Tomorrow is the 50th Anniversary of JFK’s assassination in Dallas, and my 83 year-old mother Joy West remembers November 22nd very well. She and my father lived at 406 Lilac Lane in Irving, Texas…..five houses down from Ruth Paine’s home where Marina Oswald lived in the fall of 1963. Lilac is a short street that curves and becomes West 5th Street, where the Paines lived at 2515.
Lee Harvey Oswald never stayed overnight, just coming to the Paine home to visit his estranged wife and their daughter. But on the night of November 21st, however, he came unannounced and spent the night, having stored that infamous rifle in the Paines’ garage. My mother and father never knew any of these things until after the horrible event when law enforcement descended on their neighborhood.
Now being so randomly close to an assassin’s 411 is an interesting mix of history to happen once, but Oswald-proximity ended up happening again to my folks. Three times! The other two times my mom and dad were in proximity to LH Oswald was during visits to my grandparents’ home in Oak Cliff.
They lived on Elsbeth street, residing just a couple blocks north of West Davis St. At the intersection of West Davis & Elsbeth stood (until earlier this year) the apartment building that Oswald lived at a year before the assassination. Then in the spring of ’63 the Oswalds moved just around the corner west of Elsbeth, at 214 West Neely, where Marina took the infamous “backyard” pictures of Oswald holding the sniper rifle. My mom and dad passed both of these locations many, many times when driving to see my grandparents who unknowingly lived a block or so away from a one of history’s craziest people.

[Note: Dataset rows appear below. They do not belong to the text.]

Formula	System	Theory	Remark	Result
Ru (0001), bare	reaction AlMe2(OiPr) → AlMe(OiPr)* + Me* (AlMe2(OiPr) = isopropoxodimethylaluminium) at a full inhibitor layer of (dimethylamino)trimethylsilane (bound by SiMe3(NMe2) → SiC5H14N* + ½ H2; 1.9 per nm²), less one molecule per cell,, at a gas pressure of 10 Pa, in a 1.57 nm² simulation cell	transition-state theory on optB88-vdW//r2SCAN+rVV10	not checked against measurements; an unconfirmed saddle; with estimated vibrations	log10(k_rev/s⁻¹) at 250 °C 9.9; base-10 logarithm of the reactive sticking coefficient, 250 °C 0.0
non-crystalline Al2O3 with 7.2 surface OH groups per square nanometer	reaction [C6H5N]H* + Ru(EtCp)2 → [C6H5N]Ru(EtCp)* + EtCpH (Ru(EtCp)2 = bis(ethylcyclopentadienyl)ruthenium) at a full inhibitor layer of aniline (bound by aniline + OH* → C6H6N* + H2O; 4.5 per nm²), less one molecule per cell,, at a gas pressure of 10 Pa, in a 1.11 nm² simulation cell	transition-state theory on rev-vdW-DF2//r2SCAN+rVV10	not checked against measurements; a higher saddle may lie on the way; one patch of a glass that a learned potential made; the slab has a lower form; with estimated vibrations	log10(k_rev/s⁻¹) at 250 °C 4.0; base-10 logarithm of the reactive sticking coefficient, 250 °C -38.1
W (110), bare	reaction HfCl4 → HfCl3* + Cl* at a full inhibitor layer of butylphosphonic acid (bound by BuPO3H2 → PC4H10O3* + ½ H2; 5.4 per nm²), at a gas pressure of 10 Pa, in a 1.48 nm² simulation cell	transition-state theory on rev-vdW-DF2//r2SCAN+rVV10	not checked against measurements; from a constrained structure, not a true saddle; includes a rearrangement of the surface; the inhibitors move aside, over an unknown barrier; the top may be a constrained point on the way into the layer; with estimated vibrations	log10(k_rev/s⁻¹) at 250 °C -2.8
Mo (110), bare	reaction Mo(cht)(CO)3 → Mo(cht)(CO)2* + CO* (Mo(cht)(CO)3 = tricarbonyl(cycloheptatriene)molybdenum) at a full inhibitor layer of pyridine (bound by pyridine → C5H4N* + ½ H2; 4.6 per nm²), less one molecule per cell,, at a gas pressure of 10 Pa, in a 1.54 nm² simulation cell	transition-state theory on rev-vdW-DF2//r2SCAN+rVV10	not checked against measurements; a spectator ligand has slipped on or left its metal; from a constrained structure, not a true saddle; the inhibitors move aside, over an unknown barrier; the top may be a constrained point on the way into the layer; with estimated vibrations	log10(k_rev/s⁻¹) at 250 °C -9.7
non-crystalline HfO2 with 6.7 surface OH groups per square nanometer	reaction O-H* + Hf(NEtMe)4 → O-Hf(NEtMe)3* + HNEtMe (Hf(NEtMe)4 = tetrakis(ethylmethylamido)hafnium) at a full inhibitor layer of trimethoxy(propyl)silane (bound by Si(nPr)(OMe)3 + H* → SiC5H13O2* + CH4O; 2.5 per nm²), less one molecule per cell,, at a gas pressure of 10 Pa, in a 1.19 nm² simulation cell	transition-state theory on r2SCAN+rVV10	not checked against measurements; one patch of a glass that a learned potential made; with estimated vibrations	log10(k_rev/s⁻¹) at 250 °C 2.8; base-10 logarithm of the reactive sticking coefficient, 250 °C -13.7
clean TiSi2(001) with the C54 structure	reaction [C6H6N]* + MoCl5 → Cl* + [C6H6N]MoCl4 at a full inhibitor layer of aniline (bound by aniline → C6H6N* + H*; 4.5 per nm²), at a gas pressure of 10 Pa, in a 1.57 nm² simulation cell	transition-state theory on optB88-vdW//r2SCAN+rVV10	not checked against measurements; from a constrained structure, not a true saddle; the slab has a lower form; with estimated vibrations	log10(k_rev/s⁻¹) at 400 °C 12.0; base-10 logarithm of the reactive sticking coefficient, 400 °C -13.9
TiN(100) (clean surface)	reaction Mo(NtBu)2(NMe2)2 → Mo(NtBu)2(NMe2)* + NMe2* (Mo(NtBu)2(NMe2)2 = bis(tert-butylimido)bis(dimethylamido)molybdenum) at a full inhibitor layer of acetylacetone (enol) (bound by Hacac → C5H7O2* + ½ H2; 3.4 per nm²), less one molecule per cell,, at a gas pressure of 10 Pa, in a 1.78 nm² simulation cell	transition-state theory on r2SCAN+rVV10	not checked against measurements; a product has no bond to the surface, and might desorb; an unconfirmed saddle; with estimated vibrations	log10(k_rev/s⁻¹) at 250 °C -5.4
non-crystalline TiO2 with 4.1 surface OH groups per square nanometer	reaction O-[C3H9Si]* + HfCl4 → O-HfCl3* + [C3H9Si]Cl at a full inhibitor layer of (dimethylamino)trimethylsilane (bound by SiMe3(NMe2) + H* → SiC3H9* + C2H7N; 3.4 per nm²), at a gas pressure of 10 Pa, in a 1.46 nm² simulation cell	transition-state theory on rev-vdW-DF2//r2SCAN+rVV10	not checked against measurements; from a constrained structure, not a true saddle; includes a rearrangement of the surface; one patch of a glass that a learned potential made; the top may be a constrained point on the way into the layer; with estimated vibrations	log10(k_rev/s⁻¹) at 250 °C 2.1
hydroxylated m-ZrO2(-111) with 4.5 bridging OH/nm²	reaction O-H* + Hf(NO3)4 → O-Hf(NO3)3* + HNO3, at a gas pressure of 10 Pa, in a 1.33 nm² simulation cell	transition-state theory on HSE06-D3(BJ)//r2SCAN+rVV10	r2SCAN+rVV10 missed its lab check on sticking probabilities; a higher saddle may lie on the way; a lower path may exist; the saddle may be that of another motion	log10(k_rev/s⁻¹) at 250 °C 11.9; base-10 logarithm of the reactive sticking coefficient, 250 °C 0.0
amorphous Si3N4 with 4.3 NH2 and 4.3 NH per nm², carrying the product of N-H* + Mo(NMe2)4 → N-Mo(NMe2)3* + HNMe2	reaction Mo(NMe2)3* + H2 → MoH(NMe2)2* + HNMe2, at a gas pressure of 10 Pa, in a 1.16 nm² simulation cell	transition-state theory on rev-vdW-DF2//r2SCAN+rVV10	not checked against measurements; a structure isn't fully relaxed; its edge-sharing tetrahedra may be unusually reactive; one patch of a glass that a learned potential made; the reference surface relaxed to a lower form; the slab has a lower form	log10(k_rev/s⁻¹) at 250 °C 10.2
model native oxide of Cu: Cu2O(100), bridging OH coverage 5.6 per nm²	reaction [C2H3O2]* + Hf(NMe2)4 → NMe2* + [C2H3O2]Hf(NMe2)3* (Hf(NMe2)4 = tetrakis(dimethylamido)hafnium) at a full inhibitor layer of acetic acid (bound by AcOH + OH* → C2H3O2* + H2O; 5.6 per nm²), at a gas pressure of 10 Pa, in a 1.43 nm² simulation cell	transition-state theory on optB88-vdW//r2SCAN+rVV10	not checked against measurements; an unconfirmed saddle; in the adsorbed product the ligand only bridges to the surface; with estimated vibrations	log10(k_rev/s⁻¹) at 250 °C 3.0
Cu (111), bare	reaction [C5H7O2]* + AlMe2(OiPr) → Me* + [C5H7O2]AlMe(OiPr)* (AlMe2(OiPr) = isopropoxodimethylaluminium) at a full inhibitor layer of acetylacetone (enol) (bound by Hacac → C5H7O2* + ½ H2; 2.7 per nm²), at a gas pressure of 10 Pa, in a 1.48 nm² simulation cell	transition-state theory on optB88-vdW//r2SCAN+rVV10	not checked against measurements; a product has no bond to the surface, and might desorb; from a constrained structure, not a true saddle; with estimated vibrations	log10(k_rev/s⁻¹) at 250 °C 3.6
methylated amorphous SiO2 with 2.8 Si-CH3/nm² and 1.4 OH/nm² (model of SiOCH)	reaction O-H* + Al(iBu)3 → O-Al(iBu)2* + isobutane (Al(iBu)3 = triisobutylaluminium), at a gas pressure of 10 Pa, in a 1.45 nm² simulation cell	transition-state theory on rev-vdW-DF2//r2SCAN+rVV10	this method missed its lab check on sticking probabilities; one patch of a glass that a learned potential made; the slab may have a lower form	log10(k_rev/s⁻¹) at 250 °C -3.3; base-10 logarithm of the reactive sticking coefficient, 250 °C 0.0
amorphous Ta2O5 with 4.7 OH per nm²	reaction O-H* + HfI4 → O-HfI3* + HI, 1.27 nm² cell, gas at 10 Pa	transition-state theory on optB88-vdW//r2SCAN+rVV10	r2SCAN+rVV10 missed its lab check on sticking probabilities; one patch of a glass that a learned potential made; the slab has a lower form	log10(k_rev/s⁻¹) at 250 °C 5.3; base-10 logarithm of the reactive sticking coefficient, 250 °C 0.0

Today Elsbeth is a fairly bleak street until you drive north toward Canty, then it’s pretty nice. My mother grew up on this street, back when Oak Cliff was as popular a neighborhood as Highland Park. I really wish they had kept the old apartment building that Oswald lived in intact on Elsbeth. If nothing else they should preserve 214 West Neely for history. That’s no guarantee in the city of Dallas, which tends to tear things like this down with alarming regularity. The Neely house’s backyard still looks the same to this day. And my old street, Lilac? It’s still kicking it, with most homes looking about the same as when I lived there in the mid 70s. In fact, Irving bought the Paine residence years ago and turned it into a museum. Here’s a recent pic of my old humble childhood home, and the Paine home about 5 houses down:
Twelve years after JFK-Dallas I was born, and my father passed in 1975. My mother was unsettled from the late 70s until the late 80s and moved around a lot. She just didn’t want to live on Lilac St anymore, like it was bad Karma or something. There were good times and bad during those unsettled years, and during the tougher days there were two things Mom would talk about: happy memories of my father, or sad memories of November 22nd.
And how does my mom feel today about Oswald acting alone or if it was a conspiracy?
“Nobody will ever ever know, but I think he did it by himself”, mom told me some time ago. “He was just too odd and undependable, bit of a loose cannon to be in cahoots with any organized group of people.” (cahoots, a classic term Mom uses to great affect). Despite the temptation to give into conspiracy theories, I agree with her assessment.
After all, how could I disagree with my mom? She was there.